**Exercise requirements**
Output the data below in full, character for character.

**Recorded data**
^^^^
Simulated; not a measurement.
{"formula": "K2NaSb", "space_group": "P6_3/mmc", "property": "orbital make-up of the electronic states", "method": {"name": "r²SCAN+rVV10, with Löwdin's projections of the states", "program": "our DFT code", "known_error": "In our tests on 61 crystals, our DFT code and VASP agreed within 0.05 eV on a centre and 1 point on a share nine times in ten, but another choice of orbitals often changes a share by 10 to 60% of itself, and typically moves a centre by 0.1 eV, or by 0.3 for an early metal's d and 0.7 for a metal's p."}, "notes": ["Our DFT code projects the states on free atoms' orbitals, made orthogonal by Löwdin's method, and our own script averages over energy, so counts and shares are approximate.", "A shell's centre is the mean energy of the middle 80% of its filled states, over all its element's atoms, and its marks are the means around their 10% and 90% points. Its count includes its share of the bonds, so a formally empty shell has one too.", "Energies are from the valence-band top, and states are counted down to −17 eV. A shell may have gaps between its marks, so its centre is a mean and needn't be a level. Weight in a distant band can pull a mark far out, and the centre too.", "The shares of the highest filled and the lowest empty state are means over any states that are degenerate with them. Those within 0.3 eV can differ, since a flatter band nearby can outweigh that state.", "These states are calculated without spin–orbit coupling, which would split Sb 5p.", "The remaining notes are on the crystal's structure and ground state.", "Without spin–orbit coupling, a narrow gap in r²SCAN+rVV10 of a compound of Sb, Te, Hg or Tl can be too wide as well as too narrow.", "With spin–orbit coupling a gap in r²SCAN+rVV10 is usually too narrow, so it needn't be nearer the real one than the gap without."], "caution": "Some of these results are doubtful; see the notes after them.", "values": {"filled_shells": {"K 3p": {"electrons_per_atom": 6.0, "centre_eV": -14.73, "lower_mark_eV": -14.9, "upper_mark_eV": -14.6}, "Sb 5s": {"electrons_per_atom": 1.8, "centre_eV": -7.47, "lower_mark_eV": -7.6, "upper_mark_eV": -7.3}, "Sb 5p": {"electrons_per_atom": 4.8, "centre_eV": -0.56, "lower_mark_eV": -1.3, "upper_mark_eV": -0.2}}, "shares_within_0.3_eV_of_the_valence_band_top_percent": {"Sb 5p": 94, "the rest": 6}, "shares_within_0.3_eV_of_the_conduction_band_bottom_percent": {"Sb 5s": 24, "Sb 5p": 11, "the rest": 65}, "shares_of_the_highest_filled_state_percent": {"Sb 5p": 96, "the rest": 4}, "shares_of_the_lowest_empty_state_percent": {"Sb 5s": 27, "the rest": 73}}, "structure": {"cell": {"a": 5.585, "c": 10.905}, "sites": [["K", "4f", "1/3", "2/3", 0.5856], ["Na", "2b", 0, 0, 0.25], ["Sb", "2c", "1/3", "2/3", 0.25]], "relaxed_in": "r²SCAN+rVV10", "starting_structure": "a calculated one, made by putting other elements into a structure from the Materials Project or the Crystallography Open Database and relaxing it with the learned potential PET-OMat"}, "ground_state": {"method": "r²SCAN+rVV10", "program": "our DFT code", "energy_above_hull_meV_per_atom": 0, "magnetic_order": "none"}, "notes_on_the_results": {"notes": ["The highest energy at which K 3p holds most of the states is −14.55 eV, and the next band begins 6.85 eV above that.", "The rest of the states lies in shells that aren't named, such as most elements' outer s, or in no orbital, as between the atoms. At the conduction-band bottom it is so large that the named shells are a poor description. Most metals' empty p shells aren't projected on, so their neighbours' counts and shares take in part of that weight."]}, "run_times": {"this_property": ["Our DFT code, r²SCAN+rVV10 single point with density of states (8 atoms, 108 k-points, 720-point k-mesh for the density of states): 14 s on 16 vCPUs (Intel Xeon)."]}}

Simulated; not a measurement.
{"formula": "TiPd4Pt", "space_group": "C2/m", "property": "Bader charges", "method": {"name": "r²SCAN, with Bader's analysis of the density", "program": "our DFT code", "known_error": "In our tests on over 100 crystals, our DFT code's and VASP's mean charges of an element differed by 0.01 e in the median, and by about 0.3 e at most, in perchlorates, where our DFT code's match a calculation with all the electrons."}, "notes": ["Sites are numbered by element in the order of the structure's list, and are given only where an element's atoms differ by 0.05 e or more.", "A Bader charge is not an oxidation state: in a salt it's usually smaller, and in an alloy it also counts how the atoms share the space.", "Our own script averages the atoms' charges, and gives any maximum of the density on a bond between two like atoms of a non-metal or metalloid to those atoms.", "Electrons between the atoms, as in an electride, count as an atom's unless the density has a maximum there.", "The values leave out spin–orbit coupling."], "caution": "The crystal's structure or ground state is in some doubt; see the notes after the results.", "structure": {"cell": {"a": 4.793, "b": 8.329, "c": 4.752, "beta": 109.53}, "sites": [["Ti", "2a", 0, 0, 0], ["Pd", "4g", 0, 0.3347, 0], ["Pd", "4h", 0, 0.1648, 0.5], ["Pt", "2d", 0, 0.5, 0.5]], "relaxed_in": "r²SCAN", "starting_structure": "a calculated one from the Alexandria database"}, "values": {"mean_charges_e": {"Ti": 1.61, "Pd": -0.27, "Pt": -0.51}, "charges_of_unlike_sites_e": {"Pd1": -0.34, "Pd2": -0.21}, "mean_basin_volumes_Å3": {"Ti": 9.5, "Pd": 15.6, "Pt": 17.6}}, "ground_state": {"method": "r²SCAN", "program": "our DFT code", "energy_above_hull_meV_per_atom": 66, "magnetic_order": "none"}, "notes_on_the_results": {"notes": ["The remaining notes are on the crystal's structure and ground state.", "Another structure of this formula, one built by analogy with a form of ScPd₄Pt, in space group Cmmm, lies 64 meV per atom below the crystal."]}, "run_times": {"this_property": ["Our DFT code, r²SCAN single point with Bader charges (6 atoms, 972 k-points): 46 s on 4 vCPUs (Intel Xeon)."]}}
^^^^
**Result**
Simulated; not a measurement.
{"formula": "K2NaSb", "space_group": "P6_3/mmc", "property": "orbital make-up of the electronic states", "method": {"name": "r²SCAN+rVV10, with Löwdin's projections of the states", "program": "our DFT code", "known_error": "In our tests on 61 crystals, our DFT code and VASP agreed within 0.05 eV on a centre and 1 point on a share nine times in ten, but another choice of orbitals often changes a share by 10 to 60% of itself, and typically moves a centre by 0.1 eV, or by 0.3 for an early metal's d and 0.7 for a metal's p."}, "notes": ["Our DFT code projects the states on free atoms' orbitals, made orthogonal by Löwdin's method, and our own script averages over energy, so counts and shares are approximate.", "A shell's centre is the mean energy of the middle 80% of its filled states, over all its element's atoms, and its marks are the means around their 10% and 90% points. Its count includes its share of the bonds, so a formally empty shell has one too.", "Energies are from the valence-band top, and states are counted down to −17 eV. A shell may have gaps between its marks, so its centre is a mean and needn't be a level. Weight in a distant band can pull a mark far out, and the centre too.", "The shares of the highest filled and the lowest empty state are means over any states that are degenerate with them. Those within 0.3 eV can differ, since a flatter band nearby can outweigh that state.", "These states are calculated without spin–orbit coupling, which would split Sb 5p.", "The remaining notes are on the crystal's structure and ground state.", "Without spin–orbit coupling, a narrow gap in r²SCAN+rVV10 of a compound of Sb, Te, Hg or Tl can be too wide as well as too narrow.", "With spin–orbit coupling a gap in r²SCAN+rVV10 is usually too narrow, so it needn't be nearer the real one than the gap without."], "caution": "Some of these results are doubtful; see the notes after them.", "values": {"filled_shells": {"K 3p": {"electrons_per_atom": 6.0, "centre_eV": -14.73, "lower_mark_eV": -14.9, "upper_mark_eV": -14.6}, "Sb 5s": {"electrons_per_atom": 1.8, "centre_eV": -7.47, "lower_mark_eV": -7.6, "upper_mark_eV": -7.3}, "Sb 5p": {"electrons_per_atom": 4.8, "centre_eV": -0.56, "lower_mark_eV": -1.3, "upper_mark_eV": -0.2}}, "shares_within_0.3_eV_of_the_valence_band_top_percent": {"Sb 5p": 94, "the rest": 6}, "shares_within_0.3_eV_of_the_conduction_band_bottom_percent": {"Sb 5s": 24, "Sb 5p": 11, "the rest": 65}, "shares_of_the_highest_filled_state_percent": {"Sb 5p": 96, "the rest": 4}, "shares_of_the_lowest_empty_state_percent": {"Sb 5s": 27, "the rest": 73}}, "structure": {"cell": {"a": 5.585, "c": 10.905}, "sites": [["K", "4f", "1/3", "2/3", 0.5856], ["Na", "2b", 0, 0, 0.25], ["Sb", "2c", "1/3", "2/3", 0.25]], "relaxed_in": "r²SCAN+rVV10", "starting_structure": "a calculated one, made by putting other elements into a structure from the Materials Project or the Crystallography Open Database and relaxing it with the learned potential PET-OMat"}, "ground_state": {"method": "r²SCAN+rVV10", "program": "our DFT code", "energy_above_hull_meV_per_atom": 0, "magnetic_order": "none"}, "notes_on_the_results": {"notes": ["The highest energy at which K 3p holds most of the states is −14.55 eV, and the next band begins 6.85 eV above that.", "The rest of the states lies in shells that aren't named, such as most elements' outer s, or in no orbital, as between the atoms. At the conduction-band bottom it is so large that the named shells are a poor description. Most metals' empty p shells aren't projected on, so their neighbours' counts and shares take in part of that weight."]}, "run_times": {"this_property": ["Our DFT code, r²SCAN+rVV10 single point with density of states (8 atoms, 108 k-points, 720-point k-mesh for the density of states): 14 s on 16 vCPUs (Intel Xeon)."]}}

Simulated; not a measurement.
{"formula": "TiPd4Pt", "space_group": "C2/m", "property": "Bader charges", "method": {"name": "r²SCAN, with Bader's analysis of the density", "program": "our DFT code", "known_error": "In our tests on over 100 crystals, our DFT code's and VASP's mean charges of an element differed by 0.01 e in the median, and by about 0.3 e at most, in perchlorates, where our DFT code's match a calculation with all the electrons."}, "notes": ["Sites are numbered by element in the order of the structure's list, and are given only where an element's atoms differ by 0.05 e or more.", "A Bader charge is not an oxidation state: in a salt it's usually smaller, and in an alloy it also counts how the atoms share the space.", "Our own script averages the atoms' charges, and gives any maximum of the density on a bond between two like atoms of a non-metal or metalloid to those atoms.", "Electrons between the atoms, as in an electride, count as an atom's unless the density has a maximum there.", "The values leave out spin–orbit coupling."], "caution": "The crystal's structure or ground state is in some doubt; see the notes after the results.", "structure": {"cell": {"a": 4.793, "b": 8.329, "c": 4.752, "beta": 109.53}, "sites": [["Ti", "2a", 0, 0, 0], ["Pd", "4g", 0, 0.3347, 0], ["Pd", "4h", 0, 0.1648, 0.5], ["Pt", "2d", 0, 0.5, 0.5]], "relaxed_in": "r²SCAN", "starting_structure": "a calculated one from the Alexandria database"}, "values": {"mean_charges_e": {"Ti": 1.61, "Pd": -0.27, "Pt": -0.51}, "charges_of_unlike_sites_e": {"Pd1": -0.34, "Pd2": -0.21}, "mean_basin_volumes_Å3": {"Ti": 9.5, "Pd": 15.6, "Pt": 17.6}}, "ground_state": {"method": "r²SCAN", "program": "our DFT code", "energy_above_hull_meV_per_atom": 66, "magnetic_order": "none"}, "notes_on_the_results": {"notes": ["The remaining notes are on the crystal's structure and ground state.", "Another structure of this formula, one built by analogy with a form of ScPd₄Pt, in space group Cmmm, lies 64 meV per atom below the crystal."]}, "run_times": {"this_property": ["Our DFT code, r²SCAN single point with Bader charges (6 atoms, 972 k-points): 46 s on 4 vCPUs (Intel Xeon)."]}}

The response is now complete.